## What is expected
Using the Twitter guide below, explain why the screenshots in it need to be updated.

## Text excerpt
*Early 2015 – Twitter has a new interface so I need to update these screenshots. In the meantime, it’s still a helpful tutorial!
Most of you reading this have a Twitter account. You may be a Twitter addict or simply one of those bloggers who signed up for an account but hasn’t really “gotten” it. Just like I did with the Pinterest guide, I’m going to outline some basic Twitter “stuff” as well as tips for bloggers in particular.
This post is broken up into two parts – for beginners and then for bloggers. If you “get” Twitter, you can skip this next section and go down to the bottom where it says Tweeting for Bloggers.
I don’t get Twitter. Help!
I hear this a lot from the older generation (no offense mid-lifers)! If you are used to Facebook, Twitter seems rather lacking. After all, it’s just status updates right? Not at all.
Think of Twitter as a running conversation. It’s not about just spouting off status updates, it’s one big global chit-chat. People tweet updates, breaking news, helpful info, and converse with one another. Whereas Facebook is a platform to connect with family and friends, Twitter is designed to connect you to interesting people. It’s not about your friends. It’s about your interests.
Understanding the Twitter layout.
- This is the notifications button. When you click on it, it will show you a list of tweets where your name is mentioned. It’s basically like your Twitter inbox. Anyone who has said something to you directly will appear in the connect area.
- Clicking on the link will take you to your profile page. This is where you set up your profile photo, your bio, etc. It also has a list of all your tweets plus your following and followers.
- This box is where you write your tweet!
- If you are looking for people to follow, this little link will pull similar profiles of your current following. You can look through and pick new people to follow if their bio seems interesting to you.

## Data below
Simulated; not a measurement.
{"formula": "CuTi2(PO4)3", "space_group": "R-3c", "property": "elastic stiffness", "method": {"name": "r²SCAN, from the stresses under strains of about 1% with the atoms relaxed, at 0 K", "program": "dft", "known_error": "In our tests of r²SCAN on semiconductors and insulators without moments, the bulk modulus was typically 6% from the measured one (167 crystals), and the shear modulus 4%, mostly too high (57)."}, "notes": ["The constants are the independent ones, in Voigt's notation, with x along a and y in the plane of a and b.", "The first three moduli are a polycrystal's, as Hill's means of Reuss's and Voigt's bounds, and they give the sound speeds and the Debye temperature. The hydrostatic bulk modulus is a single crystal's, in the limit of zero pressure. The minimum conductivity is Cahill's estimate of what vibrations alone would carry in the same solid fully disordered, at high temperature, and isn't the crystal's.", "An elastically stable crystal can still have unstable vibrations.", "The remaining notes are on the crystal's structure and ground state.", "r²SCAN binds monovalent Cu in oxides too weakly against divalent Cu and the metal, by about 0.1 eV for each Cu atom in our test against measurement. So it makes Cu₂O unstable against CuO and Cu, though the real one is stable.", "r²SCAN puts Cu's and Ag's filled d levels too high, so such a compound's gap is typically 0.8 to 1.5 eV too narrow, and can close."], "values": {"bulk_modulus_GPa": 131, "shear_modulus_GPa": 52.3, "young_modulus_GPa": 138, "poisson_ratio": 0.32, "elastically_stable": true, "elastic_constants_GPa": {"C11": 243, "C12": 108, "C13": 83.9, "C33": 167, "C44": 41.1, "C14": -12.1}, "density_g_per_cm3": 3.33, "hydrostatic_bulk_modulus_GPa": 127, "bulk_modulus_bounds_GPa": [127, 134], "shear_modulus_bounds_GPa": [49.6, 55.0], "universal_anisotropy_index": 0.6, "bulk_over_shear_modulus": 2.5, "young_moduli_along_x_y_z_GPa": [173, 173, 127], "linear_compressibilities_along_x_y_z_per_TPa": [1.86, 1.86, 4.12], "longitudinal_sound_speed_km_per_s": 7.76, "transverse_sound_speed_km_per_s": 3.96, "mean_sound_speed_km_per_s": 4.44, "debye_temperature_K": 573, "minimum_lattice_thermal_conductivity_W_per_m_K": 1.6}, "structure": {"cell": {"a": 8.572, "c": 20.879}, "sites": [["Cu", "6b", 0, 0, 0], ["Ti", "12c", 0, 0, 0.1407], ["P", "18e", 0.2891, 0, 0.25], ["O", "36f", 0.0026, 0.1885, 0.19], ["O", "36f", 0.024, 0.1892, 0.9194]], "relaxed_in": "r²SCAN", "starting_structure": "a calculated one from the Materials Project"}, "ground_state": {"method": "r²SCAN", "program": "dft", "energy_above_hull_meV_per_atom": 13, "magnetic_order": "none"}, "run_times": {"this_property": ["r²SCAN relaxation in a fixed cell for the elastic constants, 5 runs (36 atoms, 5×5×5 k-mesh): from 15 s (4 steps) to 69 s (6 steps) on 16 vCPUs (AMD EPYC), summing to 4.6 min.", "r²SCAN single point for the elastic constants (36 atoms, 5×5×5 k-mesh): 14 s on 16 vCPUs (AMD EPYC).", "Together these used 77 vCPU-minutes."]}}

## Response to the exercise
The screenshots need to be updated because Twitter has a new interface, according to the note dated early 2015.